[What this exercise asks]
1 - Decide whether each of these statements agrees with the blog post "Congratulations and Controversy". Reply yes or no for each, and quote exactly the words of the post that decide it.
(a) Rebecca Goetz will begin at Rice University as an assistant professor.
(b) Caleb McDaniel defended his dissertation at the University of Denver.
(c) The released documents had been dated before they were posted.
2 - According to the blog post "Congratulations and Controversy", at which site are Marc Lynch's cautionary comments excerpted?

[[ Page text open ]]

Blogs > Cliopatria > Congratulations and Controversy

Mar 18, 2006

Congratulations and Controversy




The good news from two of our younger colleagues is this:
1) Rebecca Goetz has accepted an offer from the History Department at Rice University, where she begins as an assistant professor in the fall.
2) Caleb McDaniel successfully defended his dissertation at Johns Hopkins yesterday. You can call him Dr. McDaniel now.
3) Caleb has accepted an offer from the History Department at the University of Denver, where he begins as an assistant professor in the fall.
Congratulations to Caleb and Rebecca!

The announcement from the Director of National Intelligence that his office has begun posting documents and audio tapes on this site is obviously good news for historians. Marc Lynch at AbuAardvark has wise cautionary comments, excerpted at Political Animal, and an initial reaction from reading some of the released documents. These documents are selectively released from an enormous trove. They are raw documents, with no attempt even to date them. As Marc says,

The only prediction I'm confident making: a lot of people are going to dive into these things, and find what they're looking for. Here's a line in a transcript which proves, proves, that Saddam ordered 9/11! Here's a document which proves, proves, that Saddam and Zarqawi never had anything to do with each other! Here's one that proves, proves, that Saddam had nukes! Here's one that proves, proves, that Saddam didn't have nukes! I'd advise people on both sides of the issue not to get too excited over individual documents...

[[ Page text closed ]]
[[ Extracted records open ]]

Relaxed structures from a DFT study of these cases:
- MoCl5 adsorbed on a full inhibitor layer of butanoic acid (bound by nPrCOOH + OH* → C4H7O2* + H2O; 4.5 per nm²) on amorphous Al2O3 with 7.2 OH per nm²
- the reaction [C4H7O2]* + MoCl5 → Cl* + [C4H7O2]MoCl4* at a full inhibitor layer of butanoic acid (bound by nPrCOOH + OH* → C4H7O2* + H2O; 4.5 per nm²) on amorphous Al2O3 with 7.2 OH per nm²
- the reaction MoCl5 → MoCl4* + Cl* at a full inhibitor layer of butanoic acid (bound by nPrCOOH + OH* → C4H7O2* + H2O; 4.5 per nm²) on amorphous Al2O3 with 7.2 OH per nm²
- the reaction O-H* + MoCl5 → O-MoCl4* + HCl at a full inhibitor layer of butanoic acid (bound by nPrCOOH + OH* → C4H7O2* + H2O; 4.5 per nm²) on amorphous Al2O3 with 7.2 OH per nm²
- MoCl5 adsorbed on a full inhibitor layer of butanoic acid (bound by nPrCOOH + OH* → C4H7O2* + H2O; 4.5 per nm²), less one molecule per cell, on amorphous Al2O3 with 7.2 OH per nm²
- the reaction O-H* + MoCl5 → O-MoCl4* + HCl at a full inhibitor layer of butanoic acid (bound by nPrCOOH + OH* → C4H7O2* + H2O; 4.5 per nm²), less one molecule per cell, on amorphous Al2O3 with 7.2 OH per nm²
- the reaction [C4H7O2]* + MoCl5 → Cl* + [C4H7O2]MoCl4* at a full inhibitor layer of butanoic acid (bound by nPrCOOH + OH* → C4H7O2* + H2O; 4.5 per nm²), less one molecule per cell, on amorphous Al2O3 with 7.2 OH per nm²
- the reaction MoCl5 → MoCl4* + Cl* at a full inhibitor layer of butanoic acid (bound by nPrCOOH + OH* → C4H7O2* + H2O; 4.5 per nm²), less one molecule per cell, on amorphous Al2O3 with 7.2 OH per nm²

They can include metastable forms and reference structures, such as a clean host or a free molecule. Learned potentials proposed many of the starting structures, and made any amorphous part.

A slab (Al36C20Cl5H44MoO66, net moment 1 μB), relaxed in r2SCAN+rVV10 with the first 52 atoms held:
172
Lattice="10.3634 0 0 -0.0736 10.699 0 0 0 32.5" pbc="T T F"
H 0.559 4.656 6
H 9.607 0.713 6.199
H 5.632 10.403 6.731
O 0.467 5.129 6.829
O 9.748 10.666 6.761
H 9.216 6.821 7.071
O 5.081 10.394 7.52
H 5.85 3.325 7.611
H 1.074 0.032 7.696
O 8.667 6.339 7.703
O 9.895 2.857 7.856
O 7.309 9.059 7.923
O 7.394 1.112 8.008
O 5.21 2.731 8.013
O 2.407 3.369 8.13
Al 9.449 4.684 8.081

[[ Extracted records closed ]]

[Solution set]
1 -
(a) Yes: "Rebecca Goetz has accepted an offer from the History Department at Rice University, where she begins as an assistant professor in the fall."
(b) No: "Caleb McDaniel successfully defended his dissertation at Johns Hopkins yesterday."
(c) No: "They are raw documents, with no attempt even to date them."

2 - Political Animal